The clearest hero is US20260099047A1, "Vehicle imaging device with large aspect ratio using projection optical system." The application describes a device with a cover forming the dashboard exterior, a picture-generation unit inside the dashboard, a screen panel that reflects the light the unit forms so an image passes through the cover, and a mirror that relays the light to the screen panel — producing an image displayed on a specific area of the driver's-seat windshield with a width in one axis greater than the length in the other. It is, in plain terms, a wide-format head-up display projected onto the glass. Beside it, US20260099046A1, "Display device," describes a picture-generation unit emitting image light, a waveguide with a first optical element facing the unit and a second element in a region that does not, disposed on the lower side of a vehicle windshield, and a curved mirror facing the second element. Two applications, two optical paths to the same surface — the windshield — published in the same week.
Where the cluster points
The display theme runs through the rest of the week's LG publications, though aimed at different surfaces. US20260101458A1 and US20260101455A1, both titled "Display device," describe the mechanical construction of a panel — a cover bottom, control module, back cover and stand assembly in the first, and a cable-accommodation module with cable ribs and a fixing portion in the second. US20260101080A1, "TV, and method for controlling TV," describes a television that uses ultra-wideband communication to calculate the relative distance and angle of an external device, pairs over Bluetooth, and sets up a surround-sound mode with automatic volume based on that geometry. And US20260099192A1 describes a signage display built into an interactive swimming pool, with sensors detecting a user above the display modules. The through-line is that nearly every display application this week is about getting an image onto a surface and the optics, mechanics, or sensing that surround it — and two of them put that surface inside a car.

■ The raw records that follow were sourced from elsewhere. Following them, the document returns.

Task: estimate the r²SCAN+D3(BJ)-ATM result for Ag2ZnSiO4 (I-42m) (remark: without LO-TO splitting).
Answer: top zone-centre optical mode 884 cm⁻¹

Task: estimate the PBEsol result for orthorhombic LiSiNO (Pmmn, #59) (remark: without LO-TO splitting).
Answer: top zone-centre optical mode 832 cm⁻¹

Task: estimate the HSE06 result for B2 PdCu (Pm-3m) (-1.5% biaxial strain in the (111) plane, other dimensions held) (remark: without LO-TO splitting).
Answer: top zone-centre optical mode 227 cm⁻¹

Q: What does BLYP give for HfSeH2 (R3m) (-1.5% biaxial strain in the (0001) plane) (remark: without LO-TO splitting)?
A: The top zone-centre optical mode is 1390 cm⁻¹.

Task: estimate the BEEF-vdW result for rhombohedral In4GaP2Sb3 (R3m, #160) (remark: without LO-TO splitting).
Answer: top zone-centre optical mode 314 cm⁻¹

Task: estimate the MACE-MPA-0 (machine-learned potential) result for rhombohedral Cd4SSeTe2 (R3m, #160) (remark: without LO-TO splitting).
Answer: top zone-centre optical mode 246 cm⁻¹

Task: estimate the HSE06 result for tetragonal Nb7Au (P4/mmm, #123) (remark: without LO-TO splitting).
Answer: top zone-centre optical mode 248 cm⁻¹

Q: What does PET-MAD-S 1.6 (machine-learned potential) give for NiAs-type TiS (-3.6% uniaxial deformation along [1-100]) (remark: without LO-TO splitting)?
A: The top zone-centre optical mode is 337 cm⁻¹.

Task: estimate the r²SCAN result for rhombohedral AuAlF6 (R-3, #148) (constrained to the CuAlF6 lattice) (remark: doubtful: the cells may be in different spin or electronic states, so their differences needn't come from the stated change; without LO-TO splitting).
Answer: top zone-centre optical mode 621 cm⁻¹

Task: estimate the PBEsol result for monoclinic Mg2GaAl2 (P2/m, #10) (remark: without LO-TO splitting).
Answer: top zone-centre optical mode 330 cm⁻¹

Q: What does SevenNet-0 (machine-learned potential) give for tetragonal Lu4N3 (I4/mmm, #139) (remark: without LO-TO splitting)?
A: The top zone-centre optical mode is 416 cm⁻¹.

Task: estimate the PET-OMat-S (machine-learned potential) result for In3GaSb4 (R3m) (remark: without LO-TO splitting).
Answer: top zone-centre optical mode 191 cm⁻¹

Q: What does MACE-MPA-0 (machine-learned potential) give for monoclinic Ba2Bi2O2Te3 (C2/m, #12) (remark: without LO-TO splitting)?
A: The top zone-centre optical mode is 511 cm⁻¹.

Task: estimate the PBEsol result for monoclinic SrV2O6 (C2/m, #12) (4 GPa) (remark: without LO-TO splitting).
Answer: top zone-centre optical mode 908 cm⁻¹

Q: What does HSE06 give for Sr3InO (Pm-3m) (-2% biaxial strain in the (001) plane) (remark: without LO-TO splitting)?
A: The top zone-centre optical mode is 245 cm⁻¹.

Task: estimate the SevenNet-0 (machine-learned potential) result for rhombohedral Mn5Si (R32, #155) (remark: without LO-TO splitting).
Answer: top zone-centre optical mode 267 cm⁻¹

Q: What does r²SCAN give for RbKZrF6 (P312) (remark: without LO-TO splitting)?
A: The top zone-centre optical mode is 567 cm⁻¹.

Q: What does r²SCAN give for AuBiAs (P3m1) (remark: without LO-TO splitting)?
A: The top zone-centre optical mode is 140 cm⁻¹.

Task: estimate the PBEsol result for Al3NPAs (P3m1) (+1% uniaxial strain along [1-100]) (remark: without LO-TO splitting).
Answer: top zone-centre optical mode 681 cm⁻¹

Task: estimate the rVV10 result for GeTiS2Se2 (P3m1) (remark: without LO-TO splitting).
Answer: top zone-centre optical mode 337 cm⁻¹

Q: What does r²SCAN+D4 give for tetragonal CdSiN2 (I-42d, #122) (remark: without LO-TO splitting)?
A: The top zone-centre optical mode is 929 cm⁻¹.

Q: What does PBEsol give for orthorhombic W2AlNi (Pmm2, #25) (remark: without LO-TO splitting)?
A: The top zone-centre optical mode is 366 cm⁻¹.

Task: estimate the MACE-MPA-0 (machine-learned potential) result for monoclinic Cd2Si2P3As (C2, #5) (remark: without LO-TO splitting).
Answer: top zone-centre optical mode 425 cm⁻¹

Q: What does PBEsol give for tetragonal TaVRu2 (P4/mmm, #123) (remark: without LO-TO splitting)?
A: The top zone-centre optical mode is 248 cm⁻¹.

The image formed by light reflected from the screen panel may be displayed in a specific area of a windshield of a driver's seat of the vehicle with a width in one axial direction greater than a length in the other axial direction.— Vehicle imaging device with large aspect ratio using projection optical system, US20260099047A1
The two windshield filings are also worth reading against each other, because they describe different optical bets on the same surface. US20260099047A1 takes a projection-and-mirror path — a picture-generation unit, a screen panel, and a mirror that together throw a wide-aspect image onto the glass — which is the more conventional head-up-display lineage extended to a larger format. US20260099046A1 takes a waveguide path, routing image light through optical elements in a waveguide disposed beneath the windshield and folding it with a curved mirror, an approach closer to the thin-optic methods used in head-worn displays. A company filing both a projection architecture and a waveguide architecture for the same windshield surface in one week is exploring more than one route to the in-cabin image rather than committing to a single one. The remaining display filings, by contrast, sit on fixed surfaces — the panel-construction applications on a TV or monitor chassis, and the ultra-wideband TV control method in US20260101080A1 on locating an external speaker by distance and angle — which keeps the windshield pair legible as the strand that moves the image into a new environment.
The classification data is consistent with the reading. Both vehicle-display applications carry G02B 27/0101 — the head-up-display optics subclass — which is the single most common classification across the week's LG publications, and US20260099047A1 adds B60K 35/231 and B60K 35/81, vehicle-instrument-display tags that place it explicitly in the cabin. The panel-construction applications sit in H05K 5/0247 (enclosures for electronic equipment), a different family that describes how a fixed display is built rather than where its image is projected. The point of grouping the windshield filings is not that either is broad or decisive, but that a company best known for living-room and mobile displays filing two distinct windshield-projection optical paths in one week is directing display R&D at the automotive surface.
What this cluster supports, and what it does not, deserves a plain statement. The set is small — 18 applications in the week, of which the vehicle-display strand is two clearly on-point filings plus a broader display context; a single week is a narrow window, and the cooling of the count means the signal rests on a tight group rather than a flood. These are applications, not grants: none confers enforceable rights yet, and the claims may narrow before issuance. The roughly 18-month publication lag means the work reflects priorities from around 2024. And applying display expertise to vehicles is a logical extension for a company that already supplies automotive components, so the cluster dates a direction more than it reveals a surprise. Still, the direction is legible: the filings point to LG investing in the optics that move an image from a dashboard projector to the driver's windshield. For a reader tracking where LG is steering its display engineering rather than what it is shipping, the week's applications put that steering toward the cabin.